Selling calls can be a lucrative way to make money. Savvy traders will sell calls to bullish investors and pocket the debit when the option is out of the money (or left unexercised). Unfortunately, there’s risk potential associated with call selling, which is why most investors sell covered calls. For those who have a huge appetite for risk, there’s also naked call selling

Naked call selling occurs when an investor sells call options without owning the underlying security. An option that’s in-the-money can quickly become problematic for a naked seller. Because they don’t own the security, they’ll need to buy it to fulfill the contract. The higher the stock price goes, the more money they’ll lose on a naked call. 

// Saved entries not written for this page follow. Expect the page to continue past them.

C 0 6.374 15.094
Zr 1.67 4.84 15.473
Zr 1.67 1.532 16.522
C 1.67 8.63 16.904
Zr 0 7.092 17.266
Zr 0 3.799 18.329
C 1.67 2.269 18.695
Zr 0 0.725 19.09
Zr 1.67 6.056 20.072
C 0 4.489 20.527
Zr 1.67 2.969 20.87
Zr 0 8.233 21.764
C 1.67 6.772 22.315
Zr 0 5.283 22.606

A (20-25) slab (10 C and 20 Zr atoms), relaxed in r2SCAN:
30
Lattice="3.3394 0 0 -1.6697 11.803 0 0 0 27.6168" pbc="T T F"
Zr 0 3.972 7.597
C 1.67 5.421 7.78
Zr 0 6.911 8.312
Zr 0 10.278 9.034
C 1.67 11.791 9.169
Zr 1.67 1.499 9.549
Zr 1.67 4.917 10.097
C 0 6.472 10.521
Zr 1.67 8.008 10.857
Zr 1.67 11.432 11.497
C 1.67 1.203 11.83
Zr 0 2.709 12.191
Zr 0 6.12 12.759
C 1.67 7.664 13.145
Zr 0 9.198 13.523
Zr 1.67 0.837 14.094
C 0 2.371 14.472
Zr 1.67 3.915 14.858
Zr 1.67 7.326 15.426
C 0 8.832 15.787
Zr 1.67 10.406 16.12
Zr 0 2.026 16.759
C 1.67 3.563 17.096
Zr 0 5.118 17.52
Zr 0 8.536 18.068
C 1.67 10.047 18.448
Zr 0 11.56 18.583
Zr 1.67 3.124 19.305
C 0 4.613 19.837
Zr 1.67 6.063 20.02

A (21-37) slab (11 C and 22 Zr atoms), relaxed in r2SCAN:
33
Lattice="7.4189 0 0 -2.158 7.0981 0 0 0 25.292" pbc="T T F"
Zr 6.673 0.761 7.617
C -0.563 2.858 7.826
Zr -0.607 5.045 8.051
Zr 1.479 2.836 8.599
C 1.494 5.132 8.685
Zr 3.661 0.242 8.999
Zr 3.637 5.144 9.48
C 5.851 0.351 9.617
Zr 5.984 2.645 9.917
Zr 0.643 0.284 10.427
C 0.74 2.588 10.705
Zr 0.832 4.889 10.937
Zr 2.912 2.564 11.456
C 3.02 4.852 11.656
Zr 5.259 0.047 11.838
Zr 5.166 4.815 12.441
C 0 0 12.646
Zr 0.095 2.283 12.851
Zr 0.002 7.051 13.454
C 2.241 2.246 13.636
Zr 2.349 4.534 13.836
Zr 4.429 2.209 14.355
C 4.521 4.51 14.587
Zr 4.618 6.814 14.865
Zr -0.723 4.453 15.375
C -0.59 6.747 15.675
Zr 1.624 1.954 15.812
Zr 1.6 6.856 16.293
C 3.767 1.966 16.607
Zr 3.782 4.262 16.693
Zr 5.868 2.053 17.241
C 5.824 4.24 17.466
Zr -1.412 6.337 17.675

A (0 1 -1 11) slab (10 C and 20 Zr atoms), relaxed in r2SCAN with the first 11 atoms held:
30
Lattice="3.3394 0 0 1.6697 11.8938 0 0 0 28.584" pbc="T T F"
Zr 3.339 10.603 11.915
Zr 1.67 3.453 12.739
C 1.67 5.739 12.982
Zr 1.67 8.025 13.225
Zr 3.339 0.875 14.049
C 3.339 3.161 14.292
Zr 3.339 5.447 14.535
Zr 3.339 10.191 15.359
C 1.67 0.583 15.602
Zr 1.67 2.868 15.845
Zr 1.67 7.612 16.669
Zr 3.339 1.909 7.698
Zr 3.339 11.289 8.835
C 1.67 1.613 9.181
Zr 1.67 3.864 9.291
Zr 1.67 8.585 10.124
C 1.67 10.874 10.337
Zr 3.339 1.302 10.701
Zr 3.339 5.998 11.44
C 3.339 8.305 11.618
C 1.67 9.912 16.942
Zr 3.339 0.308 17.134
Zr 3.339 5.058 17.946
C 3.339 7.354 18.246
Zr 3.339 9.643 18.452
Zr 1.67 2.359 19.436
C 1.67 4.774 19.548
Zr 1.67 7.053 19.749
C 3.339 2.515 20.683
Zr 3.339 4.519 21.037

A (31-42) slab (13 C and 26 Zr atoms), relaxed in r2SCAN:
39
Lattice="5.7216 0 0 1.8236 11.3918 0 0 0 25.3949" pbc="T T F"
Zr 3.985 1.288 7.751
C 0.059 0.127 8.041
Zr 3.496 10.137 8.259
Zr 3.055 4.391 8.424
C 4.797 3.112 8.705
Zr 2.048 7.471 9.116
Zr 0.896 1.833 9.195
C 3.812 6.171 9.462
Zr 6.654 10.655 9.914
Zr 5.624 4.852 9.962
C 2.826 9.284 10.199
Zr 4.653 7.915 10.692
Zr 3.874 2.331 10.752
C 5.749 0.996 11.118
Zr 2.904 5.404 11.509
Zr 3.654 11.023 11.492
C 4.758 4.093 11.948
Zr 1.964 8.492 12.201
Zr 0.847 2.746 12.342
C 3.773 7.164 12.697
Zr 4.875 0.19 13.053
Zr 5.581 5.837 13.194
C 2.787 10.235 13.447
Zr 3.891 3.306 13.903
Zr 4.641 8.924 13.886
C 5.694 1.94 14.277
Zr 1.847 0.606 14.643
Zr 2.893 6.414 14.703
C 4.719 5.045 15.196
Zr 1.921 9.477 15.433
Zr 0.891 3.673 15.481
C 3.733 8.157 15.933
Zr 4.825 1.104 16.2
Zr 5.497 6.858 16.279
C 2.748 11.216 16.69
Zr 4.49 9.937 16.971
Zr 4.049 4.191 17.136
C 5.663 2.809 17.354
Zr 1.737 1.649 17.644

A (13-41) slab (13 C and 26 Zr atoms), relaxed in r2SCAN:
39
Lattice="7.4189 0 0 -0.8482 8.7534 0 0 0 25.8055" pbc="T T F"
Zr 3.045 2.888 7.754
C 5.087 2.464 8.248
Zr 0.845 5.183 8.426
Zr 7.181 2.049 8.698
C 2.95 4.739 8.877
Zr 6.081 7.544 9.129
Zr 5.079 4.259 9.565
C 0.71 6.988 9.682
Zr 4.478 1.143 9.946
Zr 2.83 6.477 10.349
C 6.719 0.628 10.389
Zr 2.236 3.392 10.731
Zr 1.448 0.068 11.088
C 4.444 2.939 11.326
Zr -0.011 5.728 11.537
Zr 6.591 2.384 11.916
C 2.165 5.249 12.142
Zr 5.181 8.072 12.213
Zr 4.307 4.724 12.731
C -0.097 7.552 12.903
Zr 3.767 1.627 13.075
Zr 2.044 7.033 13.593
C 5.908 1.102 13.664
Zr 1.482 3.967 13.89
Zr 0.666 0.623 14.269
C 3.63 3.413 14.48
Zr 6.626 6.283 14.717
Zr 5.838 2.959 15.074
C 1.354 5.723 15.416
Zr 4.395 8.628 15.457
Zr 3.596 5.208 15.859
C 6.515 8.116 16.123
Zr 2.995 2.092 16.241
Zr 1.144 7.561 16.676
C 5.124 1.612 16.929
Zr 0.893 4.303 17.107
Zr 7.228 1.168 17.38
C 2.987 3.887 17.557
Zr 5.029 3.464 18.051

A (1 1 -2 15) slab (12 C and 24 Zr atoms), relaxed in r2SCAN:
36
Lattice="5.7839 0 0 -0.964 9.9356 0 0 0 27.0617" pbc="T T F"
Zr 0.154 2.227 7.685
Zr 2.843 0.805 8.478
C 1.929 2.799 8.666
Zr 4.807 9.435 9.31
C 4.806 1.579 9.453
Zr 3.733 3.594 9.577
Zr 1.956 7.947 10.231
C 1.924 0.093 10.364
Zr 0.952 2.212 10.6
Zr 4.806 6.538 11.166
C 3.854 8.628 11.24
Zr 3.863 0.8 11.425
Zr 1.94 5.158 12.027
C 0.972 7.235 12.131
Zr -0.006 9.318 12.32
Zr 4.796 3.762 12.916
C 3.853 5.858 13.096
Zr 2.889 7.944 13.225
Zr 1.931 2.336 13.836
C 0.967 4.422 13.966
Zr 0.024 6.518 14.145
Zr 4.826 0.962 14.742
C 3.848 3.045 14.931
Zr 2.88 5.123 15.034
Zr 0.957 9.48 15.637
C 0.966 1.652 15.822
Zr 0.014 3.743 15.896
Zr 3.868 8.068 16.462
C 3.86 0.252 16.697
Zr 2.864 2.333 16.831
Zr 1.087 6.686 17.484
C 0.014 8.701 17.609
Zr 0.013 0.845 17.752
C 2.891 7.481 18.396
Zr 1.976 9.475 18.584
Zr 4.666 8.053 19.377

A (0 1 -1 11) slab (10 C and 20 Zr atoms), relaxed in r2SCAN:
30
Lattice="3.3394 0 0 1.6697 11.8938 0 0 0 29.8938" pbc="T T F"
Zr 3.336 1.595 7.611
Zr 3.336 11.131 8.785
C 1.666 1.565 9.031
Zr 1.666 8.603 10.139
C 1.666 10.848 10.353
Zr 3.336 1.256 10.595
Zr 3.337 6.006 11.452
C 3.336 8.291 11.651
Zr 3.336 10.601 11.908
Zr 1.669 3.445 12.789
C 1.668 5.736 12.955
Zr 1.667 8.029 13.229
Zr 3.34 0.894 14.017
C 3.339 3.178 14.333
Zr 3.337 5.465 14.552
Zr 3.341 10.172 15.341
C 1.67 0.565 15.56
Zr 1.669 2.85 15.877
Zr 1.673 7.608 16.665
C 1.672 9.902 16.939
Zr 3.34 0.298 17.105
Zr 3.343 5.036 17.986
C 3.342 7.346 18.243
Zr 3.342 9.631 18.442
Zr 1.673 2.488 19.299
C 1.673 4.79 19.541
Zr 1.673 7.034 19.755
C 3.343 2.178 20.863
Zr 3.343 4.506 21.109
Zr 1.673 2.149 22.282

A (01-18) slab (18 C and 36 Zr atoms), relaxed in r2SCAN:
54
Lattice="6.6787 0 0 0 9.4071 0 0 0 29.9048" pbc="T T F"
Zr 3.338 7.108 7.702
Zr 6.677 7.073 7.683
C 6.676 9.152 7.727
Zr 1.661 9.376 9.017
Zr 5.014 9.377 9.018
C 1.663 7.051 9.166
C 5.012 7.05 9.167
Zr 1.688 4.738 9.25
Zr 4.988 4.738 9.251
C 6.678 4.635 10.763
C 3.338 4.664 10.795
Zr 6.677 6.934 10.773
Zr 3.338 6.997 10.751
Zr 6.678 2.348 10.91
Zr 3.339 2.365 10.927
Zr 1.659 4.603 12.394
Zr 5.018 4.602 12.395
Zr 1.67 0.002 12.538
Zr 5.008 0.003 12.538
C 1.667 2.301 12.486
C 5.011 2.301 12.488
Zr 0.001 2.219 14.055
Zr 3.338 2.222 14.057
C 0 9.329 14.12
C 3.339 9.332 14.121
Zr 3.34 7.038 14.201
Zr 6.678 7.032 14.199
Zr 1.669 9.253 15.704
Zr 5.01 9.258 15.706
Zr 1.671 4.661 15.848
Zr 5.008 4.665 15.849
C 1.67 6.959 15.784
C 5.009 6.961 15.785
C 3.342 4.583 17.419
C 6.677 4.583 17.417
Zr 0.001 6.881 17.366
Zr 3.339 6.882 17.367
Zr 3.35 2.281 17.511
Zr 6.67 2.282 17.51
Zr 1.67 4.519 18.978
Zr 5.01 4.536 18.995
C 1.671 2.22 19.11
C 5.01 2.249 19.142
Zr 5.01 9.357 19.132
Zr 1.671 9.294 19.154
Zr 0.021 2.146 20.654
Zr 3.321 2.146 20.654
C 3.346 9.24 20.739
C 6.676 9.24 20.738
Zr 3.348 6.915 20.887
Zr 6.674 6.914 20.887
C 5.012 7.139 22.178
Zr 1.671 9.183 22.203
Zr 5.011 9.218 22.222

A (12-32) slab (10 C and 20 Zr atoms), relaxed in r2SCAN:
30
Lattice="6.6248 0 0 -1.575 7.2497 0 0 0 25.8065" pbc="T T F"
Zr 3.266 2.406 7.739
C 3.317 4.505 8.197
Zr 3.292 6.653 8.635
Zr -0.057 7.072 8.6
C 1.636 1.958 9.082
Zr 1.755 4.156 9.724
Zr 4.912 4.217 9.728
C 4.995 6.503 10.111
Zr 0.064 1.478 10.706
Zr 3.257 1.557 10.762
C 3.344 3.823 11.313
Zr 3.49 6.058 11.842
Zr -0.015 6.172 11.78
C 1.64 1.149 12.363
Zr 1.781 3.369 12.899
Zr 4.952 3.477 12.908
C 5.093 5.697 13.443
Zr 0.123 0.675 14.027
Zr 3.243 0.788 13.965
C 3.389 3.023 14.493
Zr 3.476 5.29 15.044
Zr 0.044 5.368 15.1
C 1.738 0.344 15.695
Zr 1.821 2.629 16.078
Zr 4.978 2.69 16.083
C 5.097 4.889 16.725
Zr 3.441 0.193 17.171
Zr -1.41 7.024 17.206
C 3.416 2.342 17.61
Zr 3.467 4.44 18.068

A (1 1 -2 12) slab (20 C and 40 Zr atoms), relaxed in r2SCAN:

Why take the risk? For seasoned traders, naked call selling offers an opportunity to pocket options premiums as profits, without paying to hedge this bet in some way. It’s a dangerous prospect that’s best avoided. 

Learn more about naked call selling

Naked vs. Covered Call Selling

Traditional call selling is covered. Covered calls are those with a hedge against them, in the form of an equivalent security. For example, you might write a call option for ABC Company at a strike price of $30. If you own 100 shares of ABC Company, you have the ability to “cover” that call if and when it’s exercised. Essentially, a covered call has a safeguard in the event of a bullish run on the price. Because you own the shares, you can deliver them at the strike price.

Naked calls don’t have a hedge—meaning the investor doesn’t have the underlying security and therefore, will pay a premium if and when the call is exercised. They’ll need to buy the shares at the strike price and deliver them, which will incur a loss on the original investment—even after factoring in the premium collected when writing the call. 

Naked Call Selling vs. Naked Shorting

There’s considerable confusion between naked call selling and naked shorting. Both are aggressively bearish practices, but differ in key ways. Naked call selling involves writing an options contract for un-held shares, with the expectation those shares will lose value. Naked shorting involves selling shares not borrowed or owned, with the intent to buy them later at a lower price. 

There’s also a big difference in terms of legality. Naked call selling is perfectly legal, albeit risky. Naked shorting is illegal, because the short interest may exceed the total available shares. To short a stock, traders must first borrow the shares to ensure appropriate liquidity. Brokers enforce this policy to prevent naked shorting; however, it can still occur due to arbitrage and discrepancies between electronic trading systems. 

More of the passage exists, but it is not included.